Friday, February 12, 2010
Isaiah 9:6a To us a child is born, to us a son is given.
EARTHLY CHILD -- HEAVENLY PROMISE
"Although Hebrew is normally an unrhythmical language, Isaiah's words here have a pronounced rhythm, just as does our translation, except that the original is more resonant. The two sentences stand side by side without connective--the way a heart overflowing with joy would express itself. The prophet views the Child as a newborn baby, flesh of our flesh, and lying in the lap of his virgin mother. He entered the world not, like Adam, as a mature adult, but as the Woman's Offspring, the virgin's Son, carried by and born of a woman. He entered the world, however, not as the result of a deliberate act of a man and a woman. This child is "given"; He is presented to us as a gift by the special decision and act of God. The word "son" ... is simply a poetic parallel to "child." God has "given" us this Child (Jn 3:16), has "sent" Him into the world (Gal 4:4), by His "set purpose and foreknowledge" (Ac 2:23). The phrase "to us" emphasizes that the Child is given in the first place and appropriately, to believers; only they actually benefit from the salvation He brings. This is not to deny that Christ was appointed and was born to be the Savior of all people without exception, a fact the Scripture elsewhere teaches clearly" (August Pieper).

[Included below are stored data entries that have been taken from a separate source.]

Computed values

According to ωB97M-V/SMD//B3LYP-D4 with no outer waters, [Ba(C2H3O2)(H2O)7]+ in water (distorted dodecahedral, singlet, ligand bound by 1 carboxyl O; ligand, in any protonation state: acetate) has a highest occupied molecular orbital (HOMO) energy of -10.063 eV, a lowest virtual orbital energy εL (possibly a diffuse state) of 0.264 eV, an implicit solvation energy of -334.0 kJ mol⁻¹ and a total dipole moment (COM origin) of 16.58 D. According to RPBE-D3//r2SCAN+rVV10, hexafluoroacetylacetone (enol) adsorbed on fluorinated β-Ga2O3(010), with 2.9 terminal F and 8.7 bridging F per nm² (not dissociated, surface concentration 0.73E14 cm-2) (remark: not checked against measurements; the surface is metastable, as it has a lower form) has a binding energy to the surface (negative if bound) of -0.83 eV.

Ag₂TiGeO₅ (No. 36) | r2SCAN | DOS effective mass md* of the conduction band 0.45 m_0 | effective conduction band density of states (300 K) 7.6e+18 cm^-3 | ΔE to next CB 0.98 eV | mh 2.6 m_0 | valence band DOS mass 5.0 m_0 | effective density of states at the valence band edge at 300 K 2.8e+20 cm^-3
We ran dielectric-dependent range-separated hybrid r2SCAN on CH3 on N's site in free-standing monolayer h-BN (remark: the same atoms are lower as another defect; such values missed their lab check) and found that its transition level (2+/0) above Ev is 0.42 eV, its ε(+2/0) − E_vac is -7.43 eV, its transition level (0/2−) above Ev is 7.15 eV and its ε(0/-2) − E_vac is -0.70 eV.
When W-site Os in free-standing 2H-WS2 single layer is calculated with DFT-HSE06 (remark: a charge is only barely stable; such values missed their lab check), the double donor level (2+/+) above Ev is 0.08 eV, the double donor level (2+/+) below Ec is 2.29 eV and the ε(+2/+1) − E_vac is -6.04 eV.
DFT results

* rhombohedral scandium(III) oxide (0001) [No. 167], film 4.7 angstroms in thickness: MACE-MPA-0 (machine-learned potential) surface energy γ 1.34 J m⁻²
* orthorhombic CrMoB₄ [No. 71]: PBEsol mean atomic volume 8.1 Å3/atom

It is clearly amazing that to these people who "sit in darkness," who suffer under the cruelty of the coming darkness, the Lord God offers this comfort, a Child. It is true that Isaiah will proclaim this Child both as God and as the seed of David to restore the Davidic kingdom. But he starts with neither. He therefore makes it clear that the remedy to their and our vast suffering is not immediate and is not glorious. This child is God wrapped in lowliness; this Child is the hope of what will be, not of what now is. Many people will and do throw such a promise away in disgust. What good is that to me now? I don't care about heaven and God and the spiritual, I care about my "perceived needs." "I care about right now." But it is a Child which the Lord gives and it is faith that perceives His value and holds on to Him until the maturing of God's own time--at which point the result will be "Wonderful."